2.4 KiB
State machines generation using ragel
HarfBuzz uses ragel to generate
state machines for some complex shapers.
The produced C code is rather low-level and relies on goto a lot,
therefore converting it to Rust by hand is rather problematic.
And this is the code that updates relatively often.
Can we use ragel to generate Rust code directly? Not using the stable ragel.
But the latest development branch does have a native Rust support.
Therefore to use ragel directly, we have to use the latest devel version and modify
ragel scripts a bit.
Build ragel
ragel is a C++ project that uses the dreadful autotools.
Good luck building it on Windows. But on Unix-like OSes it should be relatively easy.
It also requires a 3rdparty dependency of colm, which we have to build first.

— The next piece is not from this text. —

of it, so the groups' amounts can add up to more than a real face holds. One further run has a single group."}, "checks_against_measurements": ["This model missed our pass mark against published processes (70% of each outcome right, and temperatures within 50 K, better than guessing their median and 75% in order). So did an earlier version, whose cases guided its changes. It ran at its own doses, on flat faces, and is fitted to no case, but wasn't built blind to any. Growth counted, self-limited or not, at any temperature that the paper tried, unless one foreign solid stayed favoured. The figures are rev-vdW-DF2's. Its new cases are too few for a pass. Of 6 processes that grew the metal, it grew it in 3, but all of those are just old cases with one more dose. In 6 that grew an oxide or a nitride, it grew no metal, but nothing else either. For 7 precursors, its temperatures of decomposition were a mean 226 K from the published ones (43% of the absolute temperature; +162 K with its sign), or 123 K (24%; +37 K) if their carbon can become graphite, against 85 K for guessing their median. Many of the published ones are only upper bounds, and one is disputed. On the old cases, which are no test of the changes, it grew the metal in 19 of the 24 that did (RPBE in 4, and rev-vdW-DF2 in 1 if every adsorbate crowds every other), and wrongly in 3 of the 11 that didn't. It was off by 78 K (16%; +58 K) in 18 lowest reported temperatures of growth, against 47 K for guessing, and by 267 K (50%; +255 K) in 8 of decomposition, or 126 K (24%; +37 K) with graphite, against 86 K. Temperatures outside 50 to 650 °C count as those ends, and without graphite 9 of the 15 precursors didn't decompose below 650 °C. Most of the processes that grew the metal burn the ligands of Ru, Rh or Ir, and none confirms the model's growth from a chloride, or of a silicide or an aluminide.", "Against the tabulated enthalpies of 26 whole reactions of 12 precursors (halides, carbonyls and RuO₄), for each molecule of precursor, the mean absolute error was 1.57 eV (47% of the mean size) in rev-vdW-DF2, 1.59 (47%) in r²SCAN+rVV10, 1.94 (57%) in optB88-vdW and 1.76 (52%) in RPBE. Every one was too far uphill in every method, so the methods' spread doesn't show this error. VASP repeated three of them in all but RPBE, and was a further 0.05 to 0.36 eV uphill (2% to 13% of the error). In rev-vdW-DF2, 93 differences between them of over 0.3 eV (5.1 on average) were 15% off, and 95% had the right sign. So rev-vdW-DF2 missed our pass mark (0.5 eV and 15%). For 3 that burn two precursors' ligands, the mean absolute error was 5.53 eV (8.9% of the mean size) in rev-vdW-DF2, 4.46 (7.1%) in r²SCAN+rVV10, 5.67 (9.1%) in optB88-vdW and 4.88 (7.8%) in RPBE. So rev-vdW-DF2 missed our pass mark (the same).", "Against 15 barriers of small molecules on Ru, Rh, Ir and NiAl, derived from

In case of macOS, we would need:
brew install automake autoconf libtool
And now we can build ragel:
# build `colm` first
git clone https://github.com/adrian-thurston/colm
cd colm
./autogen.sh
./configure --prefix=/path/to/colm/install # prefer a custom path to /usr/local
make
make install
cd ..
git clone https://github.com/adrian-thurston/ragel
./autogen.sh
# --with-colm takes the same path we used above
./configure --prefix=/path/to/ragel/install --with-colm=/path/to/colm/install
make
make install
Running ragel
Now we can convert our ragel scripts using:
/path/to/ragel/install/bin/ragel-rust -e -F1 src/hb/ot_shape_complex_indic_machine.rl # or any other .rl file
That's it!
PS: ragel will create temporary *.ri files. They can be safely removed.
Code format
ragel uses strange code formatting for the Rust output, therefore running cargo fmt
is required.
Comments
ragel doesn't preserve any comments, therefore we have to add
// This file is autogenerated. Do not edit it!
//
// See docs/ragel.md for details.
Manually to each generated file.
The Universal state machine
The universal_machine.rl is special since we have to modify its output manually
because we cannot express our needs via ragel directly.
The change is simple. After the universal_machine.rs is generated, Rust will complain about
about some variables set to 0. Like ts = 0;.
In all those cases 0 should simply be replaced with p0.
There are no better solution for now...